Lorna Crowshoe [00:31:06] Well, I think education goes a long way. If we cannot help support, and that’s part of the capacity capacity building as well. If we cannot support our institutions to learn and educate, then we’re sort of that’s part of the barrier. We can’t go forward because if we want to go forward, we have to be sort of on the same plane going forward. And I think education goes a long way. Sometimes we work with institutions and not just any institution. I think if you can’t if you don’t know that we can’t move forward in sort of building this this, I guess, policy together, we can’t move forward on building TRC together. So I think education goes a long way. And I think we have many, many educators in the Indigenous community who could come and help and assist us. So it’s not lack of people not having the knowledge and the educational background to come and help our institutions. It’s also a responsibility for institutions to say we need that support, we need that help. How can we how can we play a role in this? And the big thing like on the weekend, of course, is UNDRIP and UNDRIP speaks very loudly to, I guess, planning. Right. Because there’s a role for planning and UNDRIP and we need to go a step further and begin to learn about UNDRIP and the work that we have to do in terms of Aboriginal and treaty rights and how it relates to the land again and how it how those relationships are built through UNDRIP. So there’s some big pieces coming up through the TRC I think we need to start paying attention to, but we need non-Indigenous Canadians to be our supporters, to be our allies and moving forward on these on these subjects and to really understand, for example, things like our protocols. And so we’re all in this together. We’ve heard enough about we are all treating people well. We are all Canadians. And I think we we need the support of all Canadians. And moving forward with some of whether it’s policy, whether it’s UNDRIP, whether, you know, whatever it is, we need that support. Thank you.
Hunter Cardinal [00:33:54] Absolutely, that’s what I’m hearing is like really being aware of those foundational documents.
Tonii Lerat [00:34:00] Absolutely.
Lorna Crowshoe [00:34:01] Yeah, if you count them in like residential school has been on our radar screen. And we have to understand, I’ve been in my community, especially on the weekend and talking to folks in my community. We have these spring ceremonies that we attend and everybody right now and in my community and in the black community, everybody is is feeling traumatized right now. And so, when people are feeling traumatized, they feel somewhat hopeless. So we have to allow that hope to come back and be part of our reality and be on our radar screen because Indigenous people want to move forward in some way. But for whatever reason, sometimes we get we get held back. So, we have to be hopeful that we can continue to move forward on any of these subjects, whether it’s TRC or Indigenous policymaking, whether it’s contemporary or historical. We need to find a way to move forward. And I think education is going to help lead us in that direction.

★ ★ ★ ★ ★ ★ ★

_Exercise prompt:_
List every timestamp in the transcript about education and Indigenous policy, in order, and give the name of the speaker next to each one.

_Data to examine:_
★ ★ ★ ★ ★ ★ ★

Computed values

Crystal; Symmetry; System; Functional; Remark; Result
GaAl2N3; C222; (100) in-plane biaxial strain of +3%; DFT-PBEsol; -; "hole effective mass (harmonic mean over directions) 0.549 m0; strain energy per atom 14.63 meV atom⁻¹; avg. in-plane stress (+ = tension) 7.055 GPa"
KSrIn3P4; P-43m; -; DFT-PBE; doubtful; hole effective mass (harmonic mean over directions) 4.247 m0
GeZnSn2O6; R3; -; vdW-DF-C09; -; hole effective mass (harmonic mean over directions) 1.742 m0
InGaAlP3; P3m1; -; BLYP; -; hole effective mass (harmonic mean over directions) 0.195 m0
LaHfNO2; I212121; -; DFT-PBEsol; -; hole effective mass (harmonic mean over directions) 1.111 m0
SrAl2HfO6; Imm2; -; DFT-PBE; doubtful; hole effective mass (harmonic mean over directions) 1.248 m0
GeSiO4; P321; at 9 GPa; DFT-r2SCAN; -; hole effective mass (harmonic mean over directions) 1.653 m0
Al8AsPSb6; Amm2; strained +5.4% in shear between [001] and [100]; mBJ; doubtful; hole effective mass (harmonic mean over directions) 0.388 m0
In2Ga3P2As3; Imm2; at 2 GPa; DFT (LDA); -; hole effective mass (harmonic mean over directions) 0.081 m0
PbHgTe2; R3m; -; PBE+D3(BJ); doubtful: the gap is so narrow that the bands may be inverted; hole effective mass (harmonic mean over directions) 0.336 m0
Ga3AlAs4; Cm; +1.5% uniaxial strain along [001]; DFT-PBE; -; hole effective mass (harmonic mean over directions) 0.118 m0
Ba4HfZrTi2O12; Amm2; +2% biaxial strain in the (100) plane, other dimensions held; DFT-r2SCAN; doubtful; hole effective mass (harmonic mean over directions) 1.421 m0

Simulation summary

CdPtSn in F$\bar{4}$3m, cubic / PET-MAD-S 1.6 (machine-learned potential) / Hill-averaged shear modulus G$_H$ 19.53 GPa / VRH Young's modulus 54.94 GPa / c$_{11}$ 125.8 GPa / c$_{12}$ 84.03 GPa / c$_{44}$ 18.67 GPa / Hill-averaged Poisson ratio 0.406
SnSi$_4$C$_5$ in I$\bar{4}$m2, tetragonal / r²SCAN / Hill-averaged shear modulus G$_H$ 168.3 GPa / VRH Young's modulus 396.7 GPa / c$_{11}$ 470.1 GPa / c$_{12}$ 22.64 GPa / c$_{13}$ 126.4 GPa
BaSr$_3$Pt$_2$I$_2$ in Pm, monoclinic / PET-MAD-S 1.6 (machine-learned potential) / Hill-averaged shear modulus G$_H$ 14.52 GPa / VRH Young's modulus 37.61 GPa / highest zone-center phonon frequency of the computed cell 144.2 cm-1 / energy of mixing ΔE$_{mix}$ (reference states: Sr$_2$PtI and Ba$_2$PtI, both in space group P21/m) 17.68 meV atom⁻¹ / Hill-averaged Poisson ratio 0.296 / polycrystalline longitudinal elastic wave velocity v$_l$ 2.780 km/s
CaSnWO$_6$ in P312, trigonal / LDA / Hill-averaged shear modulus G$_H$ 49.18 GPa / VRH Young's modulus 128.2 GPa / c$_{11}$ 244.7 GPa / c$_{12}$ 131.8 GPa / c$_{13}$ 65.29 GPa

★ ★ ★ ★ ★ ★ ★

_Result below:_
00:31:06 – Lorna Crowshoe
00:33:54 – Hunter Cardinal
00:34:00 – Tonii Lerat
00:34:01 – Lorna Crowshoe